High performance hybrid carbon fillers/binary–polymer nanocomposites with remarkably enhanced positive temperature coefficient effect of resistance

Abstract

Aiming to enhance the positive temperature coefficient (PTC) effect of resistance, immiscible polymer blends [ultra-high molecular weight polyethylene (UHMWPE)/polyvinylidene fluoride (PVDF) = 4 : 1] based composites containing hybrid fillers [carbon nanotubes (CNTs) and carbon black (CB)] were explored. The conductive fillers were premixed with UHMWPE by melt-mixing and then PVDF was introduced into the blends. The preferential distribution of conductive fillers in the UHMWPE phase was desirably observed. Besides decreasing the electrical resistivity of the single UHMWPE based PTC materials, the addition of PVDF with much higher melting point could improve the temperature range of the PTC materials, which is important for their potential applications. A remarkable synergetic effect arising from the combination of CB and CNTs with different geometric structures and aspect ratios on improving the PTC behavior was demonstrated.

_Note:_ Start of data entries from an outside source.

trigonal Cu₂ScYGe₂ in P3̄m1, trigonal | r2SCAN meta-GGA | magnetization M 0.00 μB/atom
orthorhombic In₃CuSm₂ in Pmm2, orthorhombic | r2SCAN meta-GGA | V/N 24.5 Å3/atom
cubic PdMnLiGe in F4̄3m, cubic | r2SCAN meta-GGA | magnetization M 1.03 μB/atom
orthorhombic Sc₂BaSe₄ in Cmcm, orthorhombic | G0W0 from r2SCAN (with r2SCAN's spin-orbit coupling added) | theoretical minimum direct band gap (G0W0+SOC) 2.24 eV | lowest direct bandgap relative to the fundamental bandgap (one-shot GW with spin-orbit interaction) 0.46 eV
cubic Pd₃Th₃As₄ in I4̄3d, cubic | r2SCAN+rVV10 | V/N 21.4 Å3/atom
rhombohedral Fe₃Li₅S₇ in R3, rhombohedral | r2SCAN+rVV10 | formation enthalpy -0.98 eV atom⁻¹
triclinic ZrAgF₆ in P1̄, triclinic | r2SCAN meta-GGA | V/N 15.4 Å3/atom
ZnBe2N2 in I-4m2 | BEEF-vdW | formation enthalpy -0.61 eV atom⁻¹
ZrPd3Cd2 in P-3m1, (0001) surface | r2SCAN meta-GGA | work function φ 4.19 eV
trigonal VSiF₆ in P3̄1c, trigonal | r2SCAN+U | mass density 3.65 g cm⁻³ | formation energy with respect to competing phases 20 meV/atom
hexagonal Co₁₂Lu₂P₇ in P6̄, hexagonal | r2SCAN meta-GGA | magnetization M 0.30 μB/atom; vs observed: saturation moment per atom 0.19 μB
triclinic VCrBO₇ in P1, triclinic, spin-unpolarized | r2SCAN+U | theoretical VBM–CBM gap 2.79 eV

Simulation summary

YScIn2N4 (R3m) / DFT-PBEsol / effective mass of electrons 0.38 m0
Sr2ZnH6 (P-3m1) / mBEEF / effective mass of electrons 0.39 m0
TiO3 (Cmcm) / r2SCAN+D3(BJ) (remark: doubtful) / effective mass of electrons 2.96 m0
monoclinic Li<sub>3</sub>PSSe<sub>3</sub> (#8) / TASK / effective mass of electrons 1.20 m0
tetragonal SiS<sub>2</sub>, under 3 GPa / MS1 / effective mass of electrons 0.48 m0
monoclinic Cd<sub>2</sub>Ge<sub>2</sub>PAs<sub>3</sub> (#5) / DFT (r2SCAN) / effective mass of electrons 0.03 m0
trigonal FeGe<sub>2</sub>C<sub>6</sub>P<sub>6</sub> (#162) / DFT (LDA) (remark: doubtful) / effective mass of electrons 0.43 m0
tetragonal Rb<sub>2</sub>TaSBr<sub>5</sub> (#107), lattice parameters set to Cs<sub>2</sub>TaSBr<sub>5</sub> values / hybrid DFT (HSE06) (remark: doubtful) / effective mass of electrons 1.54 m0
Calculated properties

When half-Heusler LuPdBi is calculated with r2SCAN, the density is 11.25 g/cm³, the mean distance to the nearest neighbour is 2.864 Å, the lattice constant a is 6.615 Å and the mean distance from the Pd site to its 8 nearest neighbours is 2.864 Å. When it is measured, a = 6.565 Å (half-Heusler (MgAgAs type), powder X-ray diffraction).
We ran PBEsol on NiAg₄ [#12] and found that its density is 10.60 g/cm³, its mean distance to the nearest neighbour is 2.758 Å, its lattice constant a is 8.827 Å, its lattice constant b is 3.943 Å, its lattice constant c is 6.242 Å and its β of the conventional cell is 135.0 °.
When Cd₄BeSe₂Te₃ [#44] is calculated with PBEsol, the density is 5.681 g/cm³, the mean distance to the nearest neighbour is 2.628 Å, the lattice constant a is 4.329 Å, the lattice constant b is 4.329 Å, the lattice constant c is 31.18 Å and the mean distance from the Be site to its 4 nearest neighbours is 2.506 Å.
We ran PBEsol on MgSnN2 [P3m1] and found that its density is 5.058 g/cm³, its mean distance to the nearest neighbour is 2.046 Å, its lattice constant a is 3.420 Å, its lattice constant c is 5.543 Å and its mean distance from the Sn site to its 4 nearest neighbours is 2.100 Å.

DFT results

r2SCAN+rVV10 run on amorphous SiO2 with 4.1 OH/nm², reaction [C2H3O2]* + Mo(cht)(CO)3 → [C2H3O2]Mo(cht)(CO)2* + CO (Mo(cht)(CO)3 = tricarbonyl(cycloheptatriene)molybdenum) at a full inhibitor layer of acetic acid (bound by AcOH + OH* → C2H3O2* + H2O; 3.4 per nm²), less one molecule per cell,, supercell area of 1.45 nm² (remark: an unconfirmed saddle; one patch of a glass that a learned potential made; the slab has a lower form) finished: length of the reacting Mo–O bond in the transition-state structure = 2.35 Å, length of the reacting Mo–C bond in the transition-state structure = 2.59 Å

DFT results

- reaction NH$_3$* + Br* → NH$_2$* + HBr* on the Mo(110) surface: RPBE//rev-vdW-DF2 (remark: not checked against measurements) surface reaction energy ΔE, each adsorbate in its own cell 1.83 eV
- reaction Ru(Me-amd)* → Ru(CH3NC(CH2)NCH3)* + H* on Ru(10-11), Me-amd: N,N'-dimethylacetamidinate: optB88-vdW//rev-vdW-DF2 (remark: this method puts whole depositions too far uphill) surface reaction energy ΔE, each adsorbate in its own cell -0.31 eV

Cu$_2$Ag$_3$Au$_2$ in Cmmm, no. 65 was studied in EAM (force field), where its cell volume per atom equals 15.6 A^3/atom.

Within PBEsol+U, CrLaF$_6$ in Fm$\bar{3}$m, no. 225 is found to have a cell volume per atom of 19.0 A^3/atom.

Within PBEsol, Al$_2$PSb in Pmc2$_1$, no. 26 is found to have a cell volume per atom of 24.5 A^3/atom.

Sr2Pd4As3 in I-4m2 was studied in PBEsol, where its cell volume per atom equals 20.2 A^3/atom.

Al$_{12}$NiCu in R$\bar{3}$, no. 148 was studied in TM, where its cell volume per atom equals 14.8 A^3/atom.

Within r2SCAN+D3(BJ), SbSe$_2$ in P$\bar{3}$m1, no. 164 is found to have a cell volume per atom of 26.3 A^3/atom.

MgCaSrAsSb in Cmc2$_1$, no. 36 was studied in r2SCAN, where its cell volume per atom equals 29.6 A^3/atom.

Within PBEsol, Hf4NbW3C6 in P1 is found to have a cell volume per atom of 12.6 A^3/atom.

MgLa2IrO6 in P21/c was studied in MACE-MPA-0 (machine-learned potential), where its cell volume per atom equals 12.8 A^3/atom.

Ag$_4$Y$_4$Se$_3$STe$_4$ in Pm, no. 6 was studied in r2SCAN, where its cell volume per atom equals 26.9 A^3/atom.

Fe4Pt4Ni in I4/mmm was studied in PBEsol, where its cell volume per atom equals 13.1 A^3/atom.

Within MACE-MPA-0 (machine-learned potential), TiHfSe$_4$ in Imma, no. 74 is found to have a cell volume per atom of 24.6 A^3/atom.

Within rev-vdW-DF2, Si$_2$Se in P2$_1$/m, no. 11 (remark: doubtful: it relaxed to a cell whose proportions differ from the given one's by over 8%) is found to have a cell volume per atom of 22.9 A^3/atom.

Within MACE-MPA-0 (machine-learned potential), NiSiGe in P4/mmm, no. 123 is found to have a cell volume per atom of 14.8 A^3/atom.

Within rigid-ion Morse (force field), MnMg$_3$O$_4$ in I4/mmm, no. 139 (remark: not the ground state) is found to have a cell volume per atom of 9.9 A^3/atom.

Sc4SiGeO10 in I-4m2 was studied in PBEsol, where its cell volume per atom equals 12.7 A^3/atom.

Within LDA, Ag$_2$ZnMg$_3$F$_{10}$ in Cm, no. 8 is found to have a cell volume per atom of 12.0 A^3/atom.

Within SevenNet-l3i5 (machine-learned potential), NbTi$_3$ in Amm2, no. 38 (remark: doubtful: it relaxed to a cell whose proportions differ from the given one's by over 8%) is found to have a cell volume per atom of 17.4 A^3/atom.

Within PBEsol, MgCd2SSe2 in Imm2 is found to have a cell volume per atom of 26.2 A^3/atom.

Within r2SCAN, AlCd$_2$AgS$_4$ in Ama2, no. 40 is found to have a cell volume per atom of 23.3 A^3/atom.

Within PET-OMat-S (machine-learned potential), TiNb11 in P2/m is found to have a cell volume per atom of 18.2 A^3/atom.

Cd$_2$Sn$_4$Te$_3$S$_3$ in Amm2, no. 38 was studied in LDA, where its cell volume per atom equals 25.7 A^3/atom.

NiSc in Pm$\bar{3}$m, no. 221 was studied in LDA, where its cell volume per atom equals 14.6 A^3/atom. As measured, NiSc (Pm-3m) has a volume of 15.94 Å³/atom (diffraction).

Pb3Hg3SeTeS4 in Cm was studied in PBEsol, where its cell volume per atom equals 28.4 A^3/atom.

Within HSE06, Sc$_2$LuMg$_3$N$_3$O$_3$ in C2/m, no. 12 is found to have a cell volume per atom of 11.0 A^3/atom.

Within rev-vdW-DF2, Sn$_2$SiGeS$_4$Se$_4$ in P1, no. 1 is found to have a cell volume per atom of 22.7 A^3/atom.

PbHgSSe in P2/m, no. 10 was studied in MACE-MPA-0 (machine-learned potential), where its cell volume per atom equals 36.0 A^3/atom.

Tl$_3$ClBr$_2$ in P$\bar{3}$m1, no. 164 was studied in PBEsol, where its cell volume per atom equals 34.0 A^3/atom.

HfZrMo in I4mm was studied in r2SCAN+SOC, where its cell volume per atom equals 20.0 A^3/atom.

La$_2$RbCsO$_4$ in P$\bar{6}$m2, no. 187 was studied in SevenNet-l3i5 (machine-learned potential), where its cell volume per atom equals 20.8 A^3/atom.

Within HSE06, CdK$_2$SiTe$_4$ in I$\bar{4}$2m, no. 121 is found to have a cell volume per atom of 34.0 A^3/atom.

Within PBEsol, Ag$_3$CuSb$_4$ in Cm, no. 8 is found to have a cell volume per atom of 21.0 A^3/atom.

Calculated properties

Within rev-vdW-DF2, silicon carbide (P-6m2, #187) (initial space group P-6m2) is found to have a volume of 13.8 Å³/atom. In the lab, SiC (R3m) shows a volume of 10.35 Å³/atom (diffraction).
Within PET-OMat-S (machine-learned potential), MoWN2 (Pmm2) is found to have a lowest optical-branch frequency at the BZ center (negative for an imaginary mode) of 123.1 cm-1.
MoSSe (P-6m2, #187) (under uniaxial strain of +3% in the [11-20] direction) was studied in HSE06@PBE, where its calculated bandgap equals 1.00 eV. Measurements on MoSSe (P3m1) find an optical gap of 1.68 eV (film, 1 layer, photoluminescence).
Within vdW-DF-cx, ScGaN2 (R-3m) is found to have a calculated bandgap of 0.80 eV.
Within DFT (PBEsol), gadolinium scandate (Pnma, #62) (under uniaxial strain of -0.8% in the [010] direction) is found to have a maximum first-shell bond length around gadolinium of 2.826 Å and an avg. transverse strain εT of 0.215 %.
Within r2SCAN meta-GGA, Zn4S3Te (Cm, #8) ((001) in-plane biaxial strain of -1%) is found to have a maximum first-shell bond length around zinc of 2.571 Å and a perpendicular strain ε⊥ along the (001) normal of 0.886 %.
Within r2SCAN meta-GGA, pyrophanite (TiMnO3) (R-3) (remark: not the ground state) is found to have a largest single-site spin moment (m_max) of 4.457 μ_B. Experimentally, it has an ordered moment of 4.55 μB (trigonal, for Mn, 4.2 K).
Al3As2Sb (P3m1, #156) was studied in DFT (PBEsol), where its calculated density equals 3.907 g/cm3, its unit-cell parameter a equals 4.131 Å and its average of the 4 shortest interatomic distances from the Al site equals 2.533 Å.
Calculations on CsRbBr2 (R-3m) with HSE06@PBE yield a computed smallest direct gap of 5.304 eV.
With MACE-MPA-0 (machine-learned potential), we obtain for Zn3STe2 (C222) (-2.4% biaxial strain in the (001) plane) a volume of 25.8 Å³ per atom.
Calculations on rock-salt TiN (Fm-3m) with r2SCAN+rVV10 yield a formation energy of -2.04 eV per atom. Experimentally, TiN (Fm-3m) has a formation enthalpy of -336 kJ/mol (NaCl type, 298 K).
With TPSS, we obtain for MnFePtNi (Pmmm) (+3% uniaxial strain along [100]) a computed band gap of 0.00 eV.
With DFT (PBEsol), we obtain for Ni₇IrGe₂Si₆ (Pm) a density of states within about 0.4 eV of the Fermi level of 0.300 states/eV per atom.
Calculations on Mg2PdAl (F-43m) with vdW-DF yield a volume of 17.7 Å³ per atom.
Calculations on MnNi (P4/mmm) (uniaxially strained by +1.5% along [001]) with DFT (PBE) (remark: doubtful) yield a density of states within about 0.4 eV of the Fermi level of 0.943 states/eV per atom.
With PW91, we obtain for Al₅CuNiPt₂ (P3m1) (at p = 1.5 GPa) a density of states within about 0.2 eV of the Fermi level of 0.492 states/eV per atom.
With PBE+D3(BJ), we obtain for In2SbBi (P4mm) (at 1.5 GPa) a computed band gap of 0.00 eV.
Calculations on Ge₂NF (Pmn2₁) with DFT-LDA (remark: doubtful; without LO-TO splitting) yield a highest zone-center phonon of 604 cm⁻¹.
Calculations on NbInC₂ (P6₃mc) with PET-OMAD-S (machine-learned potential) yield a shear modulus (Hill average) of 40.74 GPa, a Young's modulus (Hill average) of 111.6 GPa, an elastic constant C11 of 221.7 GPa, an elastic constant C12 of 139.6 GPa, an elastic constant C13 of 106.2 GPa and an elastic constant C33 of 169.4 GPa.
With r2SCAN meta-GGA, we obtain for a sheet of HfZrS4 (+6% biaxial strain in its plane) an energy relative to the unstrained cell of 77.33 meV/atom and a mean in-plane stress, positive in tension of 4.778 N/m.
Calculations on WOS (Cmmm) with DFT (PBEsol) yield a volume of 14.1 Å³ per atom.
With DFT (PBEsol), we obtain for ordered MgS₀.₂₅Se₀.₂₅Te₀.₅ (P4̄2m) (+1% biaxial strain parallel to (001), zero out-of-plane strain) (remark: without LO-TO splitting) a highest zone-center phonon of 303 cm⁻¹.
Calculations on diindium monoxide (Pn3̄m) with DFT (PBEsol) yield a density of states within about 0.2 eV of the Fermi level of 0.484 states/eV per atom.
With EAM (force field), we obtain for Ni₂PtCo (R3̄m) an elastic constant C44 of 54.87 GPa, a Poisson's ratio (Hill average) of 0.353, a longitudinal speed of sound in a polycrystal of 4.492 km/s, a transverse speed of sound in a polycrystal of 2.141 km/s and an elastic Debye temperature of 314.2 K.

[hybrid DFT (HSE06)] monoclinic Ba2CaMgN8 (C2) (remark: doubtful: the cell and its end members may not have kept one structure): energy relative to the composition-weighted average of BaCaN4 and BaMgN4 in their C2 forms = 26.14 meV/atom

DFT results

Formula, Space group, Method, DOS within ~0.2 eV of E_F [states/eV per atom]
ZrTiSi2, P21/m, PBE+SOC, 0.306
[RPBE + dilute-defect thermodynamics] OsSi (osmium monosilicide) [Pm-3m], 0.2 at.% Os-rich (remark: the same calculation in r2SCAN missed its lab check on diffusion in compounds): effective activation energy for Os vacancy-mediated diffusion at 300 °C (formation + migration) = 6.10 eV, effective activation energy for Si vacancy-mediated diffusion at 300 °C (formation + migration) = 1.88 eV, effective activation energy for diffusion via the Si antisite-vacancy pair at 300 °C (formation + migration) = 9.00 eV, effective activation energy for diffusion via the Si interstitial at 300 °C (formation + migration) = 7.07 eV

DFT results

Formula & Space group & System & Theory & Remark & Result & observed \\
\hline
cadmium(II) chloride & R$\bar{3}$m & - & HSE06@PBE & - & calculated minimum direct energy gap 4.961 eV & band gap 6.4 eV (single crystal, near-normal-incidence reflectance) \\
Sn$_{2}$GeHfO$_{8}$ & Pmmm & - & PBE & - & volume 12 Å^3/atom & - \\
ScYAlN3 & P3m1 & (11-20) surface, 7.9 Å film & PBEsol & - & VBM depth below vacuum 3.2 eV & - \\
AlGaN$_{2}$ & Cm & - & PBE & - & volume 11 Å^3/atom & - \\
SnZrSr$_{2}$O$_{6}$ & I4/m & Pb replacing Sr, 1-in-6 replacement & PBEsol & - & unit-cell edge length a 5.724 Å; c-axis lattice parameter 8.265 Å; mean dopant-site bond length (CN = 8) 2.749 Å; volumetric strain based on volume per atom 0.240 % & - \\
GaSBr & - & sheet & PBEsol & - & calculated largest eigenvalue gap in the neighborhood of the Fermi level 1.385 eV; calculated highest occupied to lowest unoccupied eigenvalue gap 1.385 eV & - \\
Ga2AlSb3 & Imm2 & (100) surface, 4.4 Å film & HSEsol & - & EA 3.7 eV & - \\
B$_{3}$As$_{2}$Sb & Imm2 & Te replacing As, 1-in-10 replacement & LDA & - & unit-cell edge length a 3.495 Å; unit cell dimension b 10.46 Å; c-axis lattice parameter 4.926 Å; mean dopant-site bond length (CN = 4) 2.238 Å; volumetric strain based on volume per atom 1.984 % & - \\
Ti$_{2}$HfN$_{3}$ & Immm & - & PET-MAD-S 1.6 (machine-learned potential) & without LO-TO splitting & ω$_{max}$(Γ) 561 cm-1 & - \\
palladium & Fm$\bar{3}$m & - & r2SCAN+SOC & - & average DOS within approximately ±0.2 eV of the Fermi level 2.001 states/eV per atom; average Fermi velocity 2.881 10⁵ m/s & - \\
akimotoite (MgSiO3) & R-3 & (0001) surface, 4.6 Å film & RPBE+D3 & - & calculated minimum direct energy gap 3.122 eV & bulk MgSiO3 (enstatite, Pbca): band gap 8.8 eV (300 K, normal-incidence specular reflectance) \\
AlNiMnSi & F$\bar{4}$3m & - & PBE & - & average DOS within approximately ±0.4 eV of the Fermi level 0.543 states/eV per atom; spin polarization around the Fermi energy 18.83 %; maximum local spin moment 0.263 Bohr magnetons & - \\
titanium(IV) sulfide & P$\bar{3}$m1 & ultrathin sheet, 3-layer-thick film & LDA & - & WF 6.1 eV & - \\
PdPtTe$_{4}$ (001) & P2$_{1}$/c & 6.6 Å slab & HSE06 & - & calculated minimum direct energy gap 0.817 eV & - \\
B2 RuSc & Pm$\bar{3}$m & - & PBE & - & average DOS within approximately ±0.2 eV of the Fermi level 0.962 states/eV per atom & - \\
LiAuSn2 & P-3m1 & Cd substituting for Li, 1 in 9 & LAK & - & average DOS within approximately ±0.4 eV of the Fermi level 0.322 states/eV per atom & - \\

Simulation summary

In2Ga3P3Te2Se (Pmm2, no. 25) | DFT-LDA | ΔH_mix relative to In2Ga3P3Se3 (Pmm2) and In2Ga3P3Te3 (Pmm2) 7.280 meV per atom
In2Ga3P3TeSe2 (Pmm2, no. 25) | MS0 | ΔH_mix relative to In2Ga3P3Se3 (Pmm2) and In2Ga3P3Te3 (Pmm2) -7.621 meV per atom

Computed values

| crystal | symmetry | system | functional | calculated min. direct gap [eV] |
|---|---|---|---|---|
| MoTe2 (molybdenum ditelluride) | - | 2D slab, +1.2% biaxial strain in its plane | hybrid DFT (HSE06) | 1.411 |
| reidite-type hafnium silicate | - | - | DFT-PBE | 5.031 |
| CdGa4O8Zn | F-43m | at 5 GPa | HSE06@PBE | 3.784 |
| GeHfNi | F-43m | - | hybrid DFT (HSE06) | 1.679 |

Calculated properties

- Zn3NbMg2 (space group P4/mmm): PBEsol+DMFT maximum dynamically screened moment of a d shell in the paramagnetic state 0.138 μB, highest instantaneous on-site magnetic moment of the d electrons 1.766 μB, mass enhancement m*/m 1.069
- Sn2AuNi3 (space group P6/mmm): PBEsol+DMFT maximum dynamically screened moment of a d shell in the paramagnetic state 0.097 μB, highest instantaneous on-site magnetic moment of the d electrons 0.972 μB, mass enhancement m*/m 1.407
- Zn2Ru4HfGe (space group P4/mmm): PBEsol+DMFT maximum dynamically screened moment of a d shell in the paramagnetic state 0.170 μB, highest instantaneous on-site magnetic moment of the d electrons 1.444 μB, mass enhancement m*/m 1.228
- Ag2FePd3 (space group P4/mmm): PBEsol+DMFT maximum dynamically screened moment of a d shell in the paramagnetic state 2.929 μB, highest instantaneous on-site magnetic moment of the d electrons 3.039 μB
- Fe2Si (space group P-3m1), strained +2.25% in shear between [0001] and [11-20]: PBEsol+DMFT maximum dynamically screened moment of a d shell in the paramagnetic state 2.295 μB, highest instantaneous on-site magnetic moment of the d electrons 2.569 μB
- NiSi2 (space group Pnnm), in the unit cell of PtSi2: PBEsol+DMFT maximum dynamically screened moment of a d shell in the paramagnetic state 0.034 μB, highest instantaneous on-site magnetic moment of the d electrons 1.003 μB, mass enhancement m*/m 1.095
- TaCoIr2 (space group I-4m2): PBEsol+DMFT maximum dynamically screened moment of a d shell in the paramagnetic state 0.246 μB, highest instantaneous on-site magnetic moment of the d electrons 1.502 μB, mass enhancement m*/m 1.204
- Ag4TiY (space group Cmmm): PBEsol+DMFT maximum dynamically screened moment of a d shell in the paramagnetic state 0.889 μB, highest instantaneous on-site magnetic moment of the d electrons 1.835 μB, mass enhancement m*/m 1.847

First-principles data

According to r2SCAN, cubic InAgLi₂ (F-43m) has a ⟨v_F²⟩^(1/2) of 1.11 ×10⁶ m/s, a logarithmic average phonon frequency ω_log of 12 meV, a λ-weighted rms phonon frequency √⟨ω²⟩ of 21 meV, an Eliashberg function moment 2∫ω α²F(ω) dω of 170 meV², a λ-weighted median phonon energy of 12 meV and a phonon cutoff energy of 44 meV. At the r2SCAN level, cubic KH (Fm-3m) shows a K-projected mean phonon frequency of 102 cm⁻¹ and a H-projected mean phonon frequency of 602 cm⁻¹. According to r2SCAN+U, monoclinic NiZn₂F₆ (C2/m) (remark: has imaginary modes; without LO-TO splitting) has a highest-frequency Γ mode without LO–TO splitting of 629 cm⁻¹. According to r2SCAN, L21 SnNi₂Mg has a relative increase in electrical resistivity with temperature at 300 K of 0.35 % per K, a volume resistivity at 77 K of 1.6 μΩ-cm, a ρ_wire (8 nm, 300 K, best of three axes) of 21 μΩ-cm, a current-weighted carrier mean free path ℓ (300 K) of 13 nm, a τ_Drude (300 K) of 13 fs and a Wiedemann–Franz estimate of κe at T = 300 K of 86 W/m-K.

First-principles data

With r²SCAN with a full core hole, we obtain for an O atom (neighbours Ga at 1.85 Å (which has 4 O), Zn at 1.89 Å (3 O), Zn at 1.98 Å (4 O); 3.93 Å from the defect) at an O vacancy (charge +2; the missing O was bonded to 2 Ga and 1 Zn; nearest metals Zn at 1.8 Å, Ga at 2.2 Å, Ga at 2.3 Å, Zn at 2.9 Å and Zn at 3.4 Å) in non-crystalline InGaZnO4 (1 eV broadening, energy scale calibrated to ZnO's measured peak) (remark: such values missed their lab check; a learned potential made the glass) a rising-edge energy at 0.25 Mb in the O K-edge absorption spectrum of 532.01 eV, an absorption-weighted mean photon energy ⟨E⟩ at the O K edge from 528 to 548 eV of 538.45 eV, a 1st peak energy in O K-XANES (of 3 peaks) of 533.1 eV, an O K-edge NEXAFS peak energy (2nd peak out of 3) of 535.6 eV and an energy of the 3rd of 3 peaks in the O K-edge XAS spectrum of 541.2 eV.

By introducing 0.5 vol% CNTs into the 4 vol% CB filled UHMWPE_0.8–PVDF_0.2 composites, the initial resistivity decreased by about two orders of magnitude and the PTC intensity (PTCI) increased by about 30%. Owing to the 3-dimensional conductive networks provided by tube-shaped CNTs and spherical CB and the high viscosity of the UHMWPE matrix, favorable PTC repeatability was also achieved.